I like the MacCannel too. Maybe I should try to work it in. Though to some extent, it raises a set of questions about tourism that almost belong best in another kind of framing or course. I’ve just gotten a copy of “Unbearable Whiteness” to look at and when I steal a moment to read it, I may decide to shoehorn it in to the already crowded hobbies and vacations meeting.
Yeah, with skills building, this has long been my modest disagreement with the view here that writing courses are primarily distinguished by the volume of writing and the amount of revision that goes on. I really want to break down skills into smaller components that are highly customized to what students here are going to be called upon to do.

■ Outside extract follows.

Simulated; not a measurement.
{"material": "amorphous Mg₀.₅Si₀.₅O₀.₉₁N₀.₃₉ on GaN", "family": "amorphous insulators on GaN and silicon carbide", "design": {"channel": "GaN", "host": "Mg", "guest": "Si", "share": 0.5, "nitrogen": 0.3}, "what": "one periodic stack of amorphous Mg₀.₅Si₀.₅O₀.₉₁N₀.₃₉ and GaN(0001), with two interfaces", "formula": "Ga120Mg30H18N146O60Si30", "method": "Quenched from the melt with the learned potential PET-MAD, and partly relaxed in r²SCAN with the channel's inner planes held. The barriers use this stack's line-up, HSE06 edges for the channel, and dielectric-dependent PBE0 edges for the vibrating glass. The channel is two mirrored halves, whose backs are capped with hydrogen and face each other across a gap.", "check_against_measurements": {"summary": "Barriers for holes were compared with 18 photoemission values from three groups, mostly of simple oxides on GaN. A change of insulator within one group's values was 0.63 eV off, against 1.03 eV for predicting no change, but among the metal oxides alone it was hardly better than predicting no change. Barriers for electrons failed the same check (1.6 eV off, no better than no change), and oxynitrides, the interface's own dipole and the other properties are unchecked.", "properties": {"barrier for holes": {"bar": "missed, with an error in a change of 0.63 eV, where 0.5 was allowed and predicting no change gives 1.03", "least_change_taken_as_resolved": "0.65 eV"}}, "failed": {"barrier for electrons": "an error in a change of 1.63 eV, against a bar of 0.50 and 1.60 for predicting no change"}}, "known_limit": "Against 12 measured cases on GaN and SiC, ten of this method's conduction edges were within about 0.8 eV, as often high as low. MgO's was about 3 eV too low, and that of an oxide of Al and Ti 1.5 eV too high. So a change in the barrier for electrons between insulators was no better than predicting none.", "caveats": ["By our own rule, a cell is partly crystallised if its cations' strongest Bragg peak is over half a perfect crystal's. Glassy ones have 0.15 to 0.4 of it, and some lie between.", "The hybrid's gaps of these glasses can miss those of real films by about 2 eV either way. Silica's is 9.9 eV against a measured 8.9 (Afanas'ev and Stesmans, 2000), and MgO's barriers on GaN are 2.3 eV for holes and 0.1 for electrons, against a measured 1.2 and 2.8 (Supardan and colleagues, 2019)."], "why_null": "On GaN, this method put the conduction edge about 3 eV too low for MgO, and 1.5 eV too high for an oxide of Al and Ti, so it gives no barrier for electrons for insulators like those.", "against_photoemission": "This very pair wasn't compared. In the check's MgO on GaN, the insulator's conduction edge over the channel's valence edge is 2.91 eV below one group's measured value, and the barrier for holes is 1.12 eV above one group's measured value. In the check's SiO₂ on GaN, the barrier for holes is within 0.1 eV of the median of 2 series of measurements (whose values span 1.2 eV). Nitrogen moves the valence edge, and this design may miss by another amount.", "quench_ps": 13.8, "partly_crystallised": false, "strongest_bragg_peak_of_the_cations": 0.206, "barriers_ev": {"electrons": null, "holes": 0.636}, "r2scan_gap_at_one_k_point_ev": 1.564, "largest_force_left_ev_angstrom": 0.07, "structure_from_learned_potential": {"lattice_angstrom": [[9.567, 5.524, 0.0], [-9.567, 5.524, 0.0], [0.0, 0.0, 47.406]], "sites_fractional": [["Ga", 0.0089, 0.4923, 0.5892], ["Ga", 0.1528, 0.8195, 0.5952], ["Ga", 0.9971, 0.0102, 0.591], ["Ga", 0.1616, 0.3494, 0.5901], ["Ga", 0.3154, 0.6652, 0.5944], ["Ga", 0.33, 0.1567, 0.5939], ["Ga", 0.4986, 0.4962, 0.5847], ["Ga", 0.6615, 0.8346, 0.5923], ["Ga", 0.4727, 0.9648, 0.595], ["Ga", 0.6588, 0.3195, 0.5981], ["Ga", 0.8276, 0.659, 0.5935], ["Ga", 0.8238, 0.1648, 0.5874], ["N", 0.1582, 0.6702, 0.5758], ["N", 0.32, 0.9885, 0.5797], ["N", 0.1701, 0.1757, 0.5807], ["N", 0.3383, 0.5043, 0.5772], ["N", 0.4964, 0.822, 0.5767], ["N", 0.4978, 0.3269, 0.5802], ["N", 0.6663, 0.6663, 0.5794], ["N", 0.8273, 0.9965, 0.5778], ["N", 0.6463, 0.1505, 0.5804], ["N", 0.8298, 0.4889, 0.5814], ["N", 0.9939, 0.8357, 0.581], ["N", 0.9897, 0.3224, 0.5733], ["Ga", 0.1667, 0.6681, 0.5363], ["Ga", 0.3316, 0.9968, 0.5382], ["Ga", 0.168, 0.1685, 0.5379], ["Ga", 0.3329, 0.5019, 0.5362], ["Ga", 0.4995, 0.8325, 0.537], ["Ga", 0.5001, 0.3301, 0.5373], ["Ga", 0.6685, 0.6691, 0.5368], ["Ga", 0.8323, 0.9993, 0.5365], ["Ga", 0.6619, 0.164, 0.5384], ["Ga", 0.8326, 0.4974, 0.5387], ["Ga", 0.0008, 0.8336, 0.5383], ["Ga", 0.9992, 0.3326, 0.5343], ["N", 0.0, 0.5, 0.5236], ["N", 0.1667, 0.8333, 0.5236], ["N", 0.0, 0.0, 0.5236], ["N", 0.1667, 0.3333, 0.5236], ["N", 0.3333, 0.6667, 0.5236], ["N", 0.3333, 0.1667, 0.5236], ["N", 0.5, 0.5, 0.5236], ["N", 0.6667, 0.8333, 0.5236], ["N", 0.5, 0.0, 0.5236], ["N", 0.6667, 0.3333, 0.5236], ["N", 0.8333, 0.6667, 0.5236], ["N", 0.8333, 0.1667, 0.5236], ["Ga", 0.0, 0.5, 0.4823], ["Ga", 0.1667, 0.8333, 0.4823], ["Ga", 0.0, 0.0, 0.4823], ["Ga", 0.1667, 0.3333, 0.4823], ["Ga", 0.3333, 0.6667, 0.4823], ["Ga", 0.3333, 0.1667, 0.4823], ["Ga", 0.5, 0.5, 0.4823], ["Ga", 0.6667, 0.8333, 0.4823], ["Ga", 0.5, 0.0, 0.4823], ["Ga", 0.6667, 0.3333, 0.4823], ["Ga", 0.8333, 0.6667, 0.4823], ["Ga", 0.8333, 0.1667, 0.4823], ["N", 0.1667, 0.6667, 0.4688], ["N", 0.3333, 1.0, 0.4688], ["N", 0.1667, 0.1667, 0.4688], ["N", 0.3333, 0.5, 0.4688], ["N", 0.5, 0.8333, 0.4688], ["N", 0.5, 0.3333, 0.4688], ["N", 0.6667, 0.6667, 0.4688], ["N", 0.8333, 1.0, 0.4688], ["N", 0.6667, 0.1667, 0.4688], ["N", 0.8333, 0.5, 0.4688], ["N", 0.0, 0.8333, 0.4688], ["N", 1.0, 0.3333, 0.4688], ["Ga", 0.1667, 0.6667, 0.4275], ["Ga", 0.3333, 1.0, 0.4275], ["Ga", 0.1667, 0.1667, 0.4275], ["Ga", 0.3333, 0.5, 0.4275], ["Ga", 0.5, 0.8333, 0.4275], ["Ga", 0.5, 0.3333, 0.4275], ["Ga", 0.6667, 0.6667, 0.4275], ["Ga", 0.8333, 1.0, 0.4275], ["Ga", 0.6667, 0.1667, 0.4275], ["Ga", 0.8333, 0.5, 0.4275], ["Ga", 0.0, 0.8333, 0.4275], ["Ga", 1.0, 0.3333, 0.4275], ["N", 0.0, 0.5, 0.414], ["N", 0.1667, 0.8333, 0.414], ["N", 0.0, 0.0, 0.414], ["N", 0.1667, 0.3333, 0.414], ["N", 0.3333, 0.6667, 0.414], ["N", 0.3333, 0.1667, 0.414], ["N", 0.5, 0.5, 0.414], ["N", 0.6667, 0.8333, 0.414], ["N", 0.5, 0.0, 0.414], ["N", 0.6667, 0.3333, 0.414], ["N", 0.8333, 0.6667, 0.414], ["N", 0.8333, 0.1667, 0.414], ["Ga", 0.0, 0.5, 0.3727], ["Ga", 0.1667, 0.8333, 0.3727], ["Ga", 0.0, 0.0, 0.3727], ["Ga", 0.1667, 0.3333, 0.3727], ["Ga", 0.3333, 0.6667, 0.3727], ["Ga", 0.3333, 0.1667, 0.3727], ["Ga", 0.5, 0.5, 0.3727], ["Ga", 0.6667, 0.8333, 0.3727], ["Ga", 0.5, 0.0, 0.3727], ["Ga", 0.6667, 0.3333, 0.3727], ["Ga", 0.8333, 0.6667, 0.3727], ["Ga", 0.8333, 0.1667, 0.3727], ["N", 0.1667, 0.6667, 0.3592], ["N", 0.3333, 1.0, 0.3592], ["N", 0.1667, 0.1667, 0.3592], ["N", 0.3333, 0.5, 0.3592], ["N", 0.5, 0.8333, 0.3592], ["N", 0.5, 0.3333, 0.3592], ["N", 0.6667, 0.6667, 0.3592], ["N", 0.8333, 1.0, 0.3592], ["N", 0.6667, 0.1667, 0.3592], ["N", 0.8333, 0.5, 0.3592], ["N", 0.0, 0.8333, 0.3592], ["N", 1.0, 0.3333, 0.3592], ["H", 0.3333, 1.0, 0.3377], ["H", 0.1667, 0.1667, 0.3377], ["H", 0.3333, 0.5, 0.3377], ["H", 0.5, 0.8333, 0.3377], ["H", 0.6667, 0.6667, 0.3377], ["H", 0.6667, 0.1667, 0.3377], ["H", 0.8333, 0.5, 0.3377], ["H", 0.0, 0.8333, 0.3377], ["H", 1.0, 0.3333, 0.3377], ["Ga", 0.9982, 0.4902, 0.9994], ["Ga", 0.1706, 0.8285, 0.0012], ["Ga", 0.0061, 0.0005, 0.0055], ["Ga", 0.1705, 0.3307, 0.004], ["Ga", 0.3375, 0.6644, 0.0027], ["Ga", 0.3377, 0.1626, 0.001], ["Ga", 0.5024, 0.4934, 0.9989], ["Ga", 0.6735, 0.832, 0.9995], ["Ga", 0.4989, 0.9961, 0.9971], ["Ga", 0.671, 0.3411, 0.9973], ["Ga", 0.8411, 0.6676, 0.9989], ["Ga", 0.8376, 0.1625, 0.0016], ["N", 0.1656, 0.6573, 0.0139], ["N", 0.3363, 0.9948, 0.0141], ["N", 0.1733, 0.1673, 0.0157], ["N", 0.3398, 0.4982, 0.0136], ["N", 0.5073, 0.8334, 0.0131], ["N", 0.5045, 0.332, 0.0136], ["N", 0.6696, 0.6623, 0.0118], ["N", 0.8341, 0.9964, 0.0153], ["N", 0.6683, 0.1678, 0.0105], ["N", 0.839, 0.5022, 0.0132], ["N", 0.0056, 0.8304, 0.0148], ["N", 0.0023, 0.3291, 0.0151], ["Ga", 0.1656, 0.6649, 0.055], ["Ga", 0.334, 0.9992, 0.0548], ["Ga", 0.1683, 0.1671, 0.0562], ["Ga", 0.3352, 0.5003, 0.0553], ["Ga", 0.502, 0.8348, 0.0545], ["Ga", 0.5011, 0.3335, 0.0546], ["Ga", 0.6672, 0.666, 0.0541], ["Ga", 0.8323, 0.9995, 0.0558], ["Ga", 0.6658, 0.1672, 0.0534], ["Ga", 0.834, 0.5004, 0.0544], ["Ga", 0.0006, 0.8317, 0.0556], ["Ga", 0.9997, 0.3334, 0.0557], ["N", 0.0, 0.5, 0.0683], ["N", 0.1667, 0.8333, 0.0683], ["N", 0.0, 0.0, 0.0683], ["N", 0.1667, 0.3333, 0.0683], ["N", 0.3333, 0.6667, 0.0683], ["N", 0.3333, 0.1667, 0.0683], ["N", 0.5, 0.5, 0.0683], ["N", 0.6667, 0.8333, 0.0683], ["N", 0.5, 0.0, 0.0683], ["N", 0.6667, 0.3333, 0.0683], ["N", 0.8333, 0.6667, 0.0683], ["N", 0.8333, 0.1667, 0.0683], ["Ga", 0.0, 0.5, 0.1096], ["Ga", 0.1667, 0.8333, 0.1096], ["Ga", 0.0, 0.0, 0.1096], ["Ga", 0.1667, 0.3333, 0.1096], ["Ga", 0.3333, 0.6667, 0.1096], ["Ga", 0.3333, 0.1667, 0.1096], ["Ga", 0.5, 0.5, 0.1096], ["Ga", 0.6667, 0.8333, 0.1096], ["Ga", 0.5, 0.0, 0.1096], ["Ga", 0.6667, 0.3333, 0.1096], ["Ga", 0.8333, 0.6667, 0.1096], ["Ga", 0.8333, 0.1667, 0.1096], ["N", 0.1667, 0.6667, 0.1231], ["N", 0.3333, 1.0, 0.1231], ["N", 0.1667, 0.1667, 0.1231], ["N", 0.3333, 0.5, 0.1231], ["N", 0.5, 0.8333, 0.1231], ["N", 0.5, 0.3333, 0.1231], ["N", 0.6667, 0.6667, 0.1231], ["N", 0.8333, 1.0, 0.1231], ["N", 0.6667, 0.1667, 0.1231], ["N", 0.8333, 0.5, 0.1231], ["N", 0.0, 0.8333, 0.1231], ["N", 1.0, 0.3333, 0.1231], ["Ga", 0.1667, 0.6667, 0.1644], ["Ga", 0.3333, 1.0, 0.1644], ["Ga", 0.1667, 0.1667, 0.1644], ["Ga", 0.3333, 0.5, 0.1644], ["Ga", 0.5, 0.8333, 0.1644], ["Ga", 0.5, 0.3333, 0.1644], ["Ga", 0.6667, 0.6667, 0.1644], ["Ga", 0.8333, 1.0, 0.1644], ["Ga", 0.6667, 0.1667, 0.1644], ["Ga", 0.8333, 0.5, 0.1644], ["Ga", 0.0, 0.8333, 0.1644], ["Ga", 1.0, 0.3333, 0.1644], ["N", 0.0, 0.5, 0.1779], ["N", 0.1667, 0.8333, 0.1779], ["N", 0.0, 0.0, 0.1779], ["N", 0.1667, 0.3333, 0.1779], ["N", 0.3333, 0.6667, 0.1779], ["N", 0.3333, 0.1667, 0.1779], ["N", 0.5, 0.5, 0.1779], ["N", 0.6667, 0.8333, 0.1779], ["N", 0.5, 0.0, 0.1779], ["N", 0.6667, 0.3333, 0.1779], ["N", 0.8333, 0.6667, 0.1779], ["N", 0.8333, 0.1667, 0.1779], ["Ga", 0.0, 0.5, 0.2191], ["Ga", 0.1667, 0.8333, 0.2191], ["Ga", 0.0, 0.0, 0.2191], ["Ga", 0.1667, 0.3333, 0.2191], ["Ga", 0.3333, 0.6667, 0.2191], ["Ga", 0.3333, 0.1667, 0.2191], ["Ga", 0.5, 0.5, 0.2191], ["Ga", 0.6667, 0.8333, 0.2191], ["Ga", 0.5, 0.0, 0.2191], ["Ga", 0.6667, 0.3333, 0.2191], ["Ga", 0.8333, 0.6667, 0.2191], ["Ga", 0.8333, 0.1667, 0.2191], ["N", 0.1667, 0.6667, 0.2326], ["N", 0.3333, 1.0, 0.2326], ["N", 0.1667, 0.1667, 0.2326], ["N", 0.3333, 0.5, 0.2326], ["N", 0.5, 0.8333, 0.2326], ["N", 0.5, 0.3333, 0.2326], ["N", 0.6667, 0.6667, 0.2326], ["N", 0.8333, 1.0, 0.2326], ["N", 0.6667, 0.1667, 0.2326], ["N", 0.8333, 0.5, 0.2326], ["N", 0.0, 0.8333, 0.2326], ["N", 1.0, 0.3333, 0.2326], ["H", 0.3333, 1.0, 0.2542], ["H", 0.1667, 0.1667, 0.2542], ["H", 0.3333, 0.5, 0.2542], ["H", 0.5, 0.8333, 0.2542], ["H", 0.6667, 0.6667, 0.2542], ["H", 0.6667, 0.1667, 0.2542], ["H", 0.8333, 0.5, 0.2542], ["H", 0.0, 0.8333, 0.2542], ["H",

A side point I’ve been meaning to ask you about:
How do you find your students respond to material from African history dropped into a course not specifically about Africa? Do they have the tools/background to make sense of it? Do they tend to treat it as a meaningful part of human history, or as a tangent to a central Western line? I worry about these things as I’m sketching out sample syllabi for non-Western history courses.
I think about that issue a lot. I think it only works well when there’s a very tight topical focus like in this class, and when I’ve set up the grounds for comparative arguments consistently throughout the semester. E.g., what I’m trying to do, most crucially in the class on Feb. 21st (on industrial time and leisure) is to propose that there’s a structural history around leisure that then propagates across the world. So then what the Africa or China or other readings are doing is asking how that develops or inflects differently in different locations. The best way to pull that off is when I can get something that’s closely paralleling (like the Akeayampong and Gorn pieces on boxing).
But it’s still a struggle to make it work well. I’ve felt happiest about the Africa material in my course on the history of reading. In the consumption class, it’s actually harder to make it work out really well, because relating it to globalization is such a huge and unmanageable topic in its own right.
I would LOVE to take this class. From what you’ve said, I agree with the skills development through writing. They are very appropriate for your course and discipline. I think that is where some people get in trouble – they don’t think about the discrete skills that students need within a particular discourse community and, as a result, don’t scaffold instruction in ways that are beneficial to students.
You are taking a very rhetorical approach, which, as a comp-rhet person, I like! And it seems like you will have plenty of opportunities to show students how arguments in history work through the readings you’ve chosen. While writing a lot is important, that writing needs to be towards some sort of end or purpose, which definitely seems to be the case here.
How do the students do with “Beyond a Boundary”? Isn’t it incomprehensible for them? And do you know Ramachandra Guha’s “Corner of a Foreign Field’? It’s about religion, cricket and Indian nationalism in Bombay/Mumbai, where there used to be an annual tournament between Hindus, Muslims and Europeans. (It has much less cricket jargon than the James.)
I was originally going to focus that week around Beyond a Boundary, which I love, but it’s precisely because it’s so difficult to grasp if you don’t know cricket a bit that I shifted to Friday Night Lights (which I also love). But hopefully showing at least some of Langaan that week will help a bit.